In this 1906 novel, American journalist and novelist Upton Sinclair sought to portray life as it really was for the immigrants living in Chicago and other large cities. Sinclair is especially known for unveiling the dangerous health violations and unsanitary processing practices of the American meatpacking industry of his day. "The Jungle," which is based on an investigation Sinclair did for a socialist newspaper, depicts the hopelessness of the working class at its worst. Harsh and unpleasant working conditions, combined with poverty and lack of social support, all contributed to the discouragement of the poorly paid laborers of his day.
In "The Jungle," Sinclair contrasts the miserable life of the working class to the deeply rooted corruption of people in power. Sinclair gathered his information over the course of seven weeks as a worker in the meatpacking plants of Chicago.

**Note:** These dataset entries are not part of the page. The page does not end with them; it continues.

ML estimates for known or invented materials (not calculations):

At the ML-r2SCAN+rVV10 level, LiH(100) grown on AlInAs2(100) [zincblende (110)] (remark: this method failed a lab check) shows an interfacial work of separation of 0.54 J/m^2.
According to ML-r2SCAN+rVV10, P21/c As2Se3(010) on Fm-3m CeO2(110) (remark: this method failed a lab check) has an interfacial work of separation of 0.41 J/m^2.
At the ML-r2SCAN+rVV10 level, I4/mmm ZrH2(101) on Fm-3m Pt(111) (remark: this method failed a lab check) shows an interfacial work of separation of 4.01 J/m^2.
According to ML-r2SCAN+rVV10, Pnma HfSi(001) on P63/mmc MoSe2(0001) (remark: this method failed a lab check) has an interfacial work of separation of 0.73 J/m^2.
At the ML-r2SCAN+rVV10 level, Pm-3m PrMg(100) on F-43m ZnS(110), fit 2 (remark: this method failed a lab check) shows an interfacial work of separation of 2.01 J/m^2.
According to ML-r2SCAN+rVV10, Rh2P(110) grown on cubic TaN(100) (remark: this method failed a lab check) has an interfacial work of separation of 2.84 J/m^2.
According to ML-r2SCAN+rVV10, Pa-3 SrN2O6(100) on P-31m CdAs2O6(10-10) (remark: this method failed a lab check) has an interfacial work of separation of 0.61 J/m^2.
According to ML-r2SCAN+rVV10, Ti2O3(01-12) grown on TiS3(001) (remark: this method failed a lab check) has an interfacial work of separation of 1.20 J/m^2.
At the ML-r2SCAN+rVV10 level, MgF2(100) grown on Ge(111) (remark: this method failed a lab check) shows an interfacial work of separation of 0.43 J/m^2.
At the ML-r2SCAN+rVV10 level, NiS(11-20) grown on NdGa2(0001) (remark: this method failed a lab check) shows an interfacial work of separation of 3.26 J/m^2.
According to ML-r2SCAN+rVV10, AgGaS2(101) grown on SrBi2Ta2O9(100) (remark: this method failed a lab check) has an interfacial work of separation of 0.91 J/m^2.
According to ML-r2SCAN+rVV10, PbF2(111) grown on MgPdF6(01-12) (remark: this method failed a lab check) has an interfacial work of separation of 0.51 J/m^2.
According to ML-r2SCAN+rVV10, P4/nmm CaHBr(001) on Pa-3 FeS2(100) (remark: this method failed a lab check) has an interfacial work of separation of 0.48 J/m^2.
According to ML-r2SCAN+rVV10, cubic CdSe(100) grown on BaB2Se6(001) (remark: this method failed a lab check) has an interfacial work of separation of 0.28 J/m^2.
According to ML-r2SCAN+rVV10, Cs2HgO2(101) grown on FeP2(010) (remark: this method failed a lab check) has an interfacial work of separation of 0.30 J/m^2.
At the ML-r2SCAN+rVV10 level, Mo5Si3(110) grown on CrCl3(0001) (remark: this method failed a lab check) shows an interfacial work of separation of 0.76 J/m^2.
At the ML-r2SCAN+rVV10 level, ErMg(100) grown on Ba2OTe(001) (remark: this method failed a lab check) shows an interfacial work of separation of 0.62 J/m^2.
According to ML-r2SCAN+rVV10, Y2Si2O7(110) grown on Te2SO7(010) (remark: this method failed a lab check) has an interfacial work of separation of 0.32 J/m^2.
At the ML-r2SCAN+rVV10 level, MgO(100) grown on Cu(111), coincidence cell 2 (remark: this method failed a lab check) shows an interfacial work of separation of 0.93 J/m^2.
At the ML-r2SCAN+rVV10 level, hexagonal C(0001) grown on Co2MnAl(110) (remark: this method failed a lab check) shows an interfacial work of separation of 0.59 J/m^2.
According to ML-r2SCAN+rVV10, Ta2Te3(20-1) grown on Pr(0001) (remark: this method failed a lab check) has an interfacial work of separation of 1.77 J/m^2.
According to ML-r2SCAN+rVV10, P63/mmc Ti(0001) on Cmcm NbB(001) (remark: this method failed a lab check) has an interfacial work of separation of 4.88 J/m^2.
At the ML-r2SCAN+rVV10 level, WN(10-12) grown on InGaSb2(100) [zincblende (110)] (remark: this method failed a lab check) shows an interfacial work of separation of 2.43 J/m^2.
According to ML-r2SCAN+rVV10, NaBr(100) grown on Pd(100), coincidence cell 3 (remark: this method failed a lab check) has an interfacial work of separation of 1.01 J/m^2.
Values estimated by a neural network (not calculations).

* Mg3Sb4O6F6 in R3m: ML-r²SCAN+U predicted dE_g^dir/d ln V 2.45 eV
* zirconium niobium oxide (ZrNbO4) in Cmmm: ML-r²SCAN+U electron effective mass m_e* along the c direction 1.09 m0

Estimates from a network trained on simulations for possibly hypothetical materials (not calculations):

We ran ML-r2SCAN with HSE06 band edges on the F_O defect in BaCO3 (Pnma, no. 62) (remark: further charges may be stable) and found that its charge-state transition level (0/−) referenced to the VBM is 3.69 eV.
We ran ML-DFT-HSE06 on Cl on O's site in K3OCl (Pm-3m) (remark: further charges may be stable) and found that its charge-state transition level (+/0) referenced to the VBM is 2.42 eV.
When Cs7Na2Li3BiSb3Cl24 (C2, no. 5) is calculated with ML-r2SCAN+rVV10, the electron effective mass m* is 1.46 m₀.
When the (110) surface of Sc2Pd8Te (P4/mmm) is calculated with ML-RPBE, the DFT-RPBE COOH adsorption energy is -0.94 eV.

Although Sinclair’s intention was to expose "the inferno of exploitation" of the typical American factory worker of his day, readers of his book fixated instead on food safety as the novel’s most pressing issue.
In the words of Sinclair, his celebrity from the book arose "not because the public cared anything about the workers, but simply because the public did not want to eat tubercular beef." Sinclair’s account of workers falling into rendering tanks and being ground along with animal parts into "Durham’s Pure Leaf Lard" gripped the public.
Public pressure resulting from Sinclair’s book led to the passage of a meat inspection law and the establishment of a bureau which would later become the Food and Drug Administration. "The Jungle" remains one of the most successful "muck-raking" books of its time, and many years after.